Software testing is one of the most significant parts of developing website applications, data management, or mobile apps. Proper testing includes workflow planning, systematic review, fluid adjustments, consistent processes, internal and external quality training, and integrated communications between team members. To understand Quality Control and Assurance, check out The Difference Between Quality Assurance and Quality Control.
When developing software, your team needs to have systematic processes for planning and testing throughout the development lifecycle. It is imperative to define testing activities within each aspect of the workflow, including re-development/deployment. Re-doing work is never enjoyable, but it saves time and money to respond to glitches and other programming problems during the development phase, not after delivery. Your software testing needs to be integrated throughout the workflow so that issues are identified and addressed as close to the source and as early as possible.
With testing as a part of the workflow planning, foundational reviews are possible for your software. Systematic reviews include communication between testing, design, coding teams, and the product owners. This communication creates an environment of positive productive testing with the goal of a bug-free release.
While many people are not used to the idea of releasing bug free programs, quality assurance and control work together to create as near-to-perfect a system and product as possible. Quality assurance focuses on the system, quality control on the product. Together they produce Quality Process Control, a systematic product testing and review from development through to maturity.
It is not enough that your software testing be good. If it is not received, understood, and acted on, your software will still come out glitchy. Fluid adjustments are established when your development teams have the ability, and commitment, to respond to each bug as it is found. When choosing a software partner, assess whether their adjustment process is designed to respond to testing at each level. How do they review the design process? When do they review coding? Do they have a means for testing partially complete apps?
Software testing must be predictable and consistent. It is too easy to rely on periodic or random testing in programming and coding, trusting that the programmers have done their job. A true quality process will include consistency in the testing commitments. Do the programmers test their own code before sending it down the line? When do disparate parts get put together and tested?
Creating consistent processes includes answers to the above processes. Consistency also creates a culture of commitment. Commitment to testing each aspect, each iteration of the program, and the end product before release. Your software testing must start from the beginning, continue through each aspect of development, and include customer response after release to enable further testing and development. Your testing team must have these processes in place, or be able to put them in place quickly.
Testing and training are not often seen as compatible parts of development, but they are truly fundamental. Your software team has to train each member of the development process to look for problems, and to learn when and how to communicate them to the right team members. Additionally, your app users and study groups can be trained to establish testing patterns and commitment to quality control.
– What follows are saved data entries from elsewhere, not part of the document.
DFT results

Task: estimate the r²SCAN result for LuThAl6 (P-6m2, No. 187).
Answer: cell length a 6.363 Å and unit-cell parameter c 4.565 Å

Q: What does GGA-PBE give for YLuTa2O8 (P2)?
A: The cell length a is 5.100 Å, the unit cell dimension b is 5.579 Å and the unit-cell parameter c is 5.283 Å.

Q: What does GGA-PBEsol give for cristobalite-like GeSe2 (I-42d)?
A: The cell length a is 5.761 Å and the unit-cell parameter c is 9.643 Å.
In the lab, GeSe2 (I-42d) shows a = 5.731, c = 9.691 Å (powder X-ray diffraction).

Task: estimate the PBE+D3(BJ) result for a (100)-oriented film of InSb (~14 Å thick).
Answer: D(E) averaged from about 0.2 eV below to about 0.2 eV above E_F 0.477 states/eV per atom

Q: What does LDA give for a freestanding sheet of GeBiSbTe4 (R3m, No. 160) (thickness 1 layer)?
A: The ionization energy is 5.31 eV.

Task: estimate the SevenNet-0 (machine-learned potential) result for ordered NiGe0.5Si0.5 (Pmn21, No. 31).
Answer: compression modulus 149 GPa

Q: What does GGA-PBEsol give for the (010) surface of Ga4Al2Sb3As3 (Cm, No. 8) (18.8 Å thick layer)?
A: The mean nearest-neighbor separation is 2.505 Å, the film thickness (nucleus to nucleus) is 17.69 Å and the minimum atomic pair distance r_min is 2.434 Å.

Task: estimate the LDA result for a freestanding sheet of AsSbSe2Te (R3m, No. 160) (N = 3 layers) (remark: doubtful).
Answer: ionization energy 5.31 eV

Q: What does rev-vdW-DF2 give for MnBi2S2Te2 (R3m, No. 160)?
A: The volume is 27.1 Å^3/atom.

Task: estimate the MACE-MPA-0 (machine-learned potential) result for the (11-20) surface of NbWC (P3m1) (4.6 Å film).
Answer: surface energy per unit area 2.73 J m⁻²

Q: What does revPBE+D3 give for Cd2Hg2ZnS5 (Imm2)?
A: The electron effective mass is 0.10 m0.

Q: What does PET-OMat-S (machine-learned potential) give for the (001) surface of ZrAs2 (Pnma, No. 62) (13.7 Å thick layer)?
A: The surface energy per unit area is 1.17 J m⁻².

Q: What does GGA-PBE give for the (0001) surface of trigonal Te (P3121, No. 152) (10.0 Å thick layer)?
A: The surface energy per unit area is 0.34 J m⁻².

Q: What does PBE+D3(BJ) give for Ti3Se4Te2 (P-3m1, No. 164)?
A: The D(E) averaged from about 0.4 eV below to about 0.4 eV above E_F is 0.418 states/eV per atom.

Q: What does rVV10 give for Cu substituting for Ni in Co3Ni2Si10 (P-1) (1 in 4)?
A: The D(E) averaged from about 0.4 eV below to about 0.4 eV above E_F is 0.186 states/eV per atom.

Q: What does LDA give for α-SnSe (Pnma, No. 62)?
A: The theoretical energy gap is 0.45 eV.
In the lab, it shows a band gap of 0.99 eV (orthorhombic (GeS-type, Pnma), single crystal, 20 K, x-polarised optical absorption).

Q: What does LDA give for Bi on the Sn site (BiSn) in Cu3Sn (P63/mmc, No. 194) (substitution level 1/6)?
A: The D(E) averaged from about 0.4 eV below to about 0.4 eV above E_F is 0.263 states/eV per atom.

Task: estimate the WC result for the (110) surface of Pt3Cu (Pmmm, No. 47) (6.8 Å thick layer) (remark: doubtful: it includes the strain energy of another functional's geometry).
Answer: surface energy per unit area 2.04 J m⁻²

Q: What does GGA-PBEsol give for the (11-20) surface of TlAuP2 (R3m, No. 160) (8.1 Å thick layer)?
A: The work function Φ is 5.19 eV.

Task: estimate the GGA-PBE result for a neutral Ni antisite on the As site (NiAs) in NiAs2O6 (P-31m, No. 162) (27-atom supercell, referenced to the pure elements) (remark: doubtful).
Answer: ΔE_f 2.40 eV

Q: What does GGA-PBE give for the (100) surface of YNi2B2C (I4/mmm, No. 139) (7.0 Å thick layer) (remark: doubtful: it includes the strain energy of another functional's geometry)?
A: The surface energy per unit area is 2.17 J m⁻².

Task: estimate the MACE-MPA-0 (machine-learned potential) result for a neutral Mo antisite on the P site (MoP) in MoP (P3m1, No. 156) (P-rich chemical potentials, 36 atoms per supercell, biaxial ε_∥ = +2.4% in (0001)).
Answer: ΔE_f 4.77 eV

Task: estimate the GGA-PBE result for a freestanding sheet of MoS2.
Answer: electron affinity χ 4.27 eV

Q: What does GGA-PBEsol give for the (010) surface of VWSi4 (Cmmm, No. 65) (3.9 Å thick layer)?
A: The work function Φ is 4.41 eV.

compound & symmetry & system & functional & remark & frequency at which the cumulative κL reaches 50% of its total [THz] & phonon MFP Λ at κ_cum/κL = 50% [nm] \\
\hline
4H-SiC & - & yttrium-on-carbon substitution (Y_C), 4H, C k site, +3 charge state, off-center Y, resembling a vacancy–interstitial pair, free-carrier scattering neglected, defect concentration 1×10²⁰ cm⁻³, 300 K, RTA & r2SCAN + T-matrix and Boltzmann transport & this method missed its lab check on dopants that give free carriers; the defect's scattering is probably a little low & 2.1 & 2700 \\
MgO & Fm-3m & Sn on Mg's site, neutral, 1e20 defects/cm³, 300 K, relaxation-time approximation & PBEsol (partly with r2SCAN force constants) + T-matrix and Boltzmann transport & the same calculation in r2SCAN missed its lab check & 6.4 & 21 \\
alpha-Al2O3 & - & iron-on-aluminum substitution (Fe_Al), neutral charge state, spin moment 5 μB, defect density 1×10²⁰ cm⁻³, within the RTA at 300 K & HSE06 (partly with r2SCAN force constants) + T-matrix and Boltzmann transport & the same calculation in r2SCAN missed its lab check; leaves out scattering by the defect's spin or reorientation & 4.5 & 53 \\
alpha-Ga2O3 & - & carbon-on-gallium substitution (C_Ga), BTE-RTA, T = 300 K, off-centre C with q = +1, n_def = 1 × 10^20 cm^-3, phonon–electron scattering omitted & r2SCAN + T-matrix and Boltzmann transport & this method missed its lab check on dopants that give free carriers; the defect's scattering is probably a little low & 2.3 & 67 \\
zinc-blende GeSi & F-43m & vacancy on Ge's site, ordered model, charge +2, no free-carrier scattering, 1e20 defects/cm³, 300 K, relaxation-time approximation & HSE06 (partly with r2SCAN force constants) + T-matrix and Boltzmann transport & the same calculation in r2SCAN missed its lab check on dopants that give free carriers; from a small supercell, whose images affect the defect strongly; the real, disordered material conducts heat much less well; a lower structure may have been missed; this charge state may not be the stable one; rough, as an atom is too loosely held to be harmonic & 2.0 & 36 \\
zinc-blende GaAs & F-43m, No. 216 & sulfur-on-arsenic substitution (S_As), q = +1, defect density 1×10²⁰ cm⁻³, RTA at 300 K, without phonon-carrier scattering & HSE06 (partly with r2SCAN force constants) + T-matrix and Boltzmann transport & the same calculation in r2SCAN missed its lab check on dopants that give free carriers; the defect's scattering is probably a little low & 1.7 & 230 \\
ZnInGaO4 & R3m & vacancy on O's site, ordered model, (1 Zn + 3 In)-coordinated O site, charge +2, no free-carrier scattering, 1e20 defects/cm³, 300 K, relaxation-time approximation & PBEsol (partly with r2SCAN force constants) + T-matrix and Boltzmann transport & the same calculation in r2SCAN missed its lab check on dopants that give free carriers; the defect's scattering is probably a little low; the real, disordered material conducts heat much less well; a lower structure may have been missed; this charge state may not be the stable one & 1.3 & 220 \\
monoclinic HfO2 & - & calcium-on-hafnium substitution (Ca_Hf), q = -2, defect density 1×10²⁰ cm⁻³, RTA at 300 K, without phonon-carrier scattering & r2SCAN + T-matrix and Boltzmann transport & this method missed its lab check on dopants that give free carriers; the defect's scattering is probably a little low; the host's anharmonic force constants fit less well than usual & 2.2 & 42 \\
wurtzite AlN & P6_3mc, No. 186 & barium-on-aluminum substitution (Ba_Al), q = -1, defect density 1×10²⁰ cm⁻³, RTA at 300 K, without phonon-carrier scattering & PBEsol (partly with r2SCAN force constants) + T-matrix and Boltzmann transport & the same calculation in r2SCAN missed its lab check on dopants that give free carriers; the defect's scattering is probably a little low; from a small supercell, whose images affect the defect strongly & 6.5 & 45 \\
zinc-blende BP & - & carbon interstitial (C_i), defect charge +1, spin moment 1 μB, 1×10²⁰ defects per cm³, 300 K, BTE-RTA, phonon-electron scattering not included & r2SCAN + T-matrix and Boltzmann transport & this method missed its lab check on dopants that give free carriers; leaves out scattering by the defect's spin or reorientation & 3.4 & 800 \\
zinc-blende InP & - & arsenic-on-phosphorus substitution (As_P), charge state 0, defect concentration 1×10²⁰ cm⁻³, T = 300 K, within the RTA & HSE06 (partly with r2SCAN force constants) + T-matrix and Boltzmann transport & the same calculation in r2SCAN missed its lab check & 1.4 & 480 \\
diamond (C) & - & substitutional niobium atom (Nb_C), charge state -1, 2 unpaired electrons, free-carrier scattering neglected, defect concentration 1 × 10²⁰ cm⁻³, T = 300 K, RTA & PBEsol (partly with r2SCAN force constants) + T-matrix and Boltzmann transport & the same calculation in r2SCAN missed its lab check on dopants that give free carriers; leaves out scattering by the defect's spin or reorientation; from a small supercell, whose images affect the defect strongly & 11 & 170 \\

Computed values

ZrNbN2 in P4/mmm was studied in r²SCAN (remark: doubtful: the k-mesh, or the interpolation on it, may be too coarse), where its average DOS within approximately ±0.2 eV of the Fermi level equals 0.447 states/eV per atom and its mean carrier speed at the Fermi energy equals 8.160 10⁵ m/s.
Within DFT-LDA, TiTaSi4 in Amm2 is found to have an average DOS within approximately ±0.2 eV of the Fermi level of 0.434 states/eV per atom.
Within GGA-PBEsol, CuInS2 in R-3m (remark: doubtful) is found to have an average DOS within approximately ±0.2 eV of the Fermi level of 0.374 states/eV per atom.
Within GFN1-xTB (tight binding), a 2D sheet of ordered NbS0.5Se1.5 is found to have an average DOS within approximately ±0.2 eV of the Fermi level of 1.476 states/eV per atom.
Within r²SCAN, Bi2SnPb in R3m (at p = 6 GPa) is found to have an average DOS within approximately ±0.2 eV of the Fermi level of 0.481 states/eV per atom.
shandite-type Pb2Pd3Se2 was studied in GGA-PBEsol, where its average DOS within approximately ±0.2 eV of the Fermi level equals 0.442 states/eV per atom.
Within RPBE, Sr2TiNbO6 in P4/mmm (-3% biaxial strain in the (001) plane) (remark: doubtful: the k-mesh, or the interpolation on it, may be too coarse) is found to have an average DOS within approximately ±0.2 eV of the Fermi level of 0.199 states/eV per atom.
Within GGA-PBE, Al3Cu2Ni in P4/mmm (remark: doubtful: it relaxed to a cell whose proportions differ from the given one's by over 8%) is found to have an average DOS within approximately ±0.2 eV of the Fermi level of 0.225 states/eV per atom.
SnWS4 in Cmmm (at p = 3 GPa) was studied in SCAN, where its average DOS within approximately ±0.2 eV of the Fermi level equals 0.338 states/eV per atom.
NbTiGe2Si2 in C2 (strained +2.25% in shear between [010] and [100]) was studied in GGA-PBEsol, where its average DOS within approximately ±0.2 eV of the Fermi level equals 0.280 states/eV per atom, its energy difference ΔE with respect to the unstrained lattice equals 2.735 meV/atom and its τ_shear equals 2.630 GPa.
Ga2NiLa in Cmmm was studied in GGA-PBEsol, where its average DOS within approximately ±0.2 eV of the Fermi level equals 0.727 states/eV per atom.
Ti2PbSrS6 in P4/mmm (at p = 2 GPa) was studied in GGA-PBEsol, where its average DOS within approximately ±0.2 eV of the Fermi level equals 0.287 states/eV per atom.
Al3NiW in I4mm (at p = 7.5 GPa) was studied in GGA-PBE, where its average DOS within approximately ±0.2 eV of the Fermi level equals 0.615 states/eV per atom.
Within rev-vdW-DF2, WSbS3 in P3m1 is found to have an average DOS within approximately ±0.2 eV of the Fermi level of 0.559 states/eV per atom.
Within RPBE, CuPt in P3m1 (+2.25% (0001) biaxial strain, out-of-plane dimension fixed) is found to have an average DOS within approximately ±0.2 eV of the Fermi level of 0.599 states/eV per atom.
InTe2 in P-3m1 was studied in r²SCAN, where its average DOS within approximately ±0.2 eV of the Fermi level equals 0.550 states/eV per atom.
Within rev-vdW-DF2, MoPtSe4 in P2/m (at p = 1 GPa) is found to have an average DOS within approximately ±0.2 eV of the Fermi level of 0.611 states/eV per atom.
AlCoNi2 in P3m1 (at p = 2.5 GPa) was studied in SCAN, where its average DOS within approximately ±0.2 eV of the Fermi level equals 0.632 states/eV per atom, its mean carrier speed at the Fermi energy equals 3.578 10⁵ m/s, its spin polarisation near the Fermi level equals -20.87 % and its maximum site-projected spin moment equals 1.404 Bohr magnetons.
PtRh2 in R32 was studied in WC, where its average DOS within approximately ±0.2 eV of the Fermi level equals 1.965 states/eV per atom.
Ti3NiSi4 in Pmm2 (at 4 GPa) was studied in GGA-PBE, where its average DOS within approximately ±0.2 eV of the Fermi level equals 0.563 states/eV per atom.
ordered Hf0.5Ti0.5Si in P2_1/m (uniaxial [010] strain of +2%, laterally clamped) was studied in DFT-LDA, where its average DOS within approximately ±0.2 eV of the Fermi level equals 0.263 states/eV per atom and its applied uniaxial stress (σ > 0 for tension) equals 5.308 GPa.
Within GGA-PBE, MoSb2 in Pnnm (under biaxial strain of +0.8% in the (001) plane) is found to have an average DOS within approximately ±0.2 eV of the Fermi level of 1.019 states/eV per atom.
Within GGA-PBEsol, NiPt2PdSi4 in Pm is found to have an average DOS within approximately ±0.2 eV of the Fermi level of 0.281 states/eV per atom.
Within GGA-PBE, AlNi6Ge in P4/mmm is found to have an average DOS within approximately ±0.2 eV of the Fermi level of 0.828 states/eV per atom, a spin polarisation near the Fermi level of -39.81 % and a maximum site-projected spin moment of 0.190 Bohr magnetons.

First-principles data

| formula | space group | case | method | remark | formation energy [eV] |
|---|---|---|---|---|---|
| TaWS2Se2 | P3m1, #156 | S_Se× (next to 3 W), vs. pure elements, 24 atoms/cell | PET-OMat-S (machine-learned potential) | doubtful: it includes the strain energy of another functional's geometry | -0.41 |
| CsLaS2 | R-3m, #166 | V_La×, +2% biaxial strain in the (0001) plane of the ordered structure, 28-atom supercell, referenced to the pure elements | DFT-PBEsol | - | 9.99 |
| AlBN2 | P3m1, #156 | V_N× (next to 1 Al and 3 B), vs. pure elements, 36 atoms/cell | optB86b-vdW | doubtful: it includes the strain energy of another functional's geometry | 5.05 |
| ordered Sn0.125Si0.375Ge0.5 | P-43m, #215 | Si_i×, vs. pure elements, 32 atoms/cell | BLYP | - | 3.99 |
| In2AlP3 | P3m1, #156 | V_In× (site 2 of 2), vs. pure elements, 24 atoms/cell | SevenNet-l3i5 (machine-learned potential) | - | 2.96 |
| ordered In0.5Ga0.5S0.5Se0.5 | - | V_Se× in a sheet, vs. pure elements, 36 atoms/cell | DFT (r2SCAN) | - | 3.27 |
| ordered InP0.25As0.75 | Cmm2, #35 | V_In× (site 4 of 4), vs. pure elements, 32 atoms/cell | PET-OMAD-S (machine-learned potential) | - | 3.51 |
| InGa3Se2S2 | P3m1 | neutral Ga-on-Se antisite (site 1 of 2), 32-atom cell, from the pure elements | MACE-MPA-0 (machine-learned potential) | doubtful: it includes the strain energy of another functional's geometry | 2.49 |
| Zr2TaC3 | P-3m1, #164 | V_Zr×, vs. pure elements, 24 atoms/cell | DFT (r2SCAN) | - | 7.87 |
| ordered W0.75Mo0.25S0.5Se1.5 | P3m1, #156 | S_Se× (site 3 of 6), vs. pure elements, 36 atoms/cell | DFT (LDA) | doubtful: it includes the strain energy of another functional's geometry | -0.63 |
| PtPd5Si3 | Amm2, #38 | Pt_Si× (next to 7 Pd and 2 Pt), vs. pure elements, 36 atoms/cell | DFT-PBEsol | - | 4.15 |
| ordered Ta0.5Nb0.5WSe4 | P-6m2, #187 | V_W×, vs. pure elements, 36 atoms/cell | SevenNet-l3i5 (machine-learned potential) | doubtful: it includes the strain energy of another functional's geometry | 2.98 |
| LiAlNi4Se8 | I-4m2, #119 | Se_Ni×, vs. pure elements, 28 atoms/cell | DFT (r2SCAN) | - | 2.01 |
| TiSnS3Se | P3m1, #156 | Sn_i×, vs. pure elements, 24 atoms/cell | MACE-MPA-0+D3(BJ) (machine-learned potential) | doubtful: the cells may differ in a second way, such as a distortion that only some of them made, so their differences needn't come from the stated change | -0.17 |
| ordered Sn0.25Si0.75O2 | C2, #5 | Si_i×, vs. pure elements, 24 atoms/cell | revPBE | doubtful: it includes the strain energy of another functional's geometry | 1.18 |
| HfZr3Ti2N6 | P-3m1, #164 | V_Zr× (site 1 of 2), vs. pure elements, 48 atoms/cell | SevenNet-0 (machine-learned potential) | - | 2.79 |
| WZ aluminum arsenide | - | Cu_i×, Al-rich environment, 36 atoms per supercell | rSCAN | doubtful: it includes the strain energy of another functional's geometry | 2.25 |
| wurtzite magnesium telluride | - | V_Te×, Te-rich environment, 36 atoms per supercell | MACE-MPA-0 (machine-learned potential) | - | 3.74 |
| ordered GaTe0.5Se0.25S0.25 | P3m1, #156 | V_Ga× (site 4 of 4), vs. pure elements, 32 atoms/cell | DFT (LDA) | doubtful: it includes the strain energy of another functional's geometry | 1.91 |
| Al2CTe | R3m, #160 | O_i×, vs. pure elements, 64 atoms/cell | DFT (r2SCAN) | doubtful: it includes the strain energy of another functional's geometry | -2.68 |
| ordered Hf0.25Zr0.75C | Pm-3m, #221 | Zr_Hf×, vs. pure elements, 32 atoms/cell | PW91 | doubtful: it includes the strain energy of another functional's geometry | 0.07 |
| naquite (iron monosilicide) | - | Si_Fe×, Si-rich environment, 32 atoms per supercell | MACE-MPA-0 (machine-learned potential) | - | 0.50 |
| SnSi3 | P-4m2 | neutral Sn-on-Si antisite (next to 4 Si), 32-atom cell, Sn-rich | DFT-PBEsol | - | 0.33 |
| ordered In0.2Ga0.8N | R3m, #160 | V_Ga× (site 4 of 4), vs. pure elements, 30 atoms/cell | RPBE | doubtful: it includes the strain energy of another functional's geometry | 6.51 |
| InGaO3 | R3c, #161 | V_Ga×, vs. pure elements, 40 atoms/cell | DFT (r2SCAN) | - | 9.63 |
| TaCuAl | Amm2, #38 | V_Ta× (next to 5 Al, 7 Cu and 4 Ta), vs. pure elements, 36 atoms/cell | MACE-MPA-0 (machine-learned potential) | - | 2.84 |
| niobium diselenide | P63/mmc, #194 | V_Se×, Nb-rich environment, 24 atoms per supercell | DFT (LDA) | doubtful: it includes the strain energy of another functional's geometry | 1.24 |
| Nb6AlSiC4 | P-6m2, #187 | V_Nb× (site 1 of 3), vs. pure elements, 48 atoms/cell | DFT-PBE | - | 3.61 |
| ScZr2C3 | I4/mmm | neutral C vacancy (next to 4 Sc and 2 Zr), 30-atom cell, from the pure elements | DFT (LDA) | - | -0.73 |
| ordered Sb2Se1.5Te1.5 | P-1, #2 | V_Te× (6-fold site), vs. pure elements, 30 atoms/cell | DFT-PBE | doubtful: it includes the strain energy of another functional's geometry | 1.59 |
| Ni4CuAl5 | P4/m, #83 | Al_Ni×, vs. pure elements, 30 atoms/cell | DFT (LDA) | doubtful: it includes the strain energy of another functional's geometry | 1.62 |
| ordered GaTe0.5Se0.5 | - | V_Ga× (next to 1 Ga and 3 Se) in a sheet, vs. pure elements, 36 atoms/cell | PET-OMat-S (machine-learned potential) | - | 1.85 |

When the product is released, additional training prevents user created issues, and allows for further testing. Many times bugs are just a perceived problem in the eye of a user who expected one thing, but got another. Develop a training program before release (how to videos, wikis, documentation) and you will help to prevent the perception of bugs, while creating potential further testing mechanisms.
Communication is essential to any quality process, but it must be taught. Software tests are no good unless they are brought to the attention of people who can change them. Tests are great tools for communication, if your development teams and users are trained to give feedback.
With a commitment to quality control, your software testing will produce results. The process includes employees, developers, users, designers and more, and results in integrated development with better, faster, and cheaper results.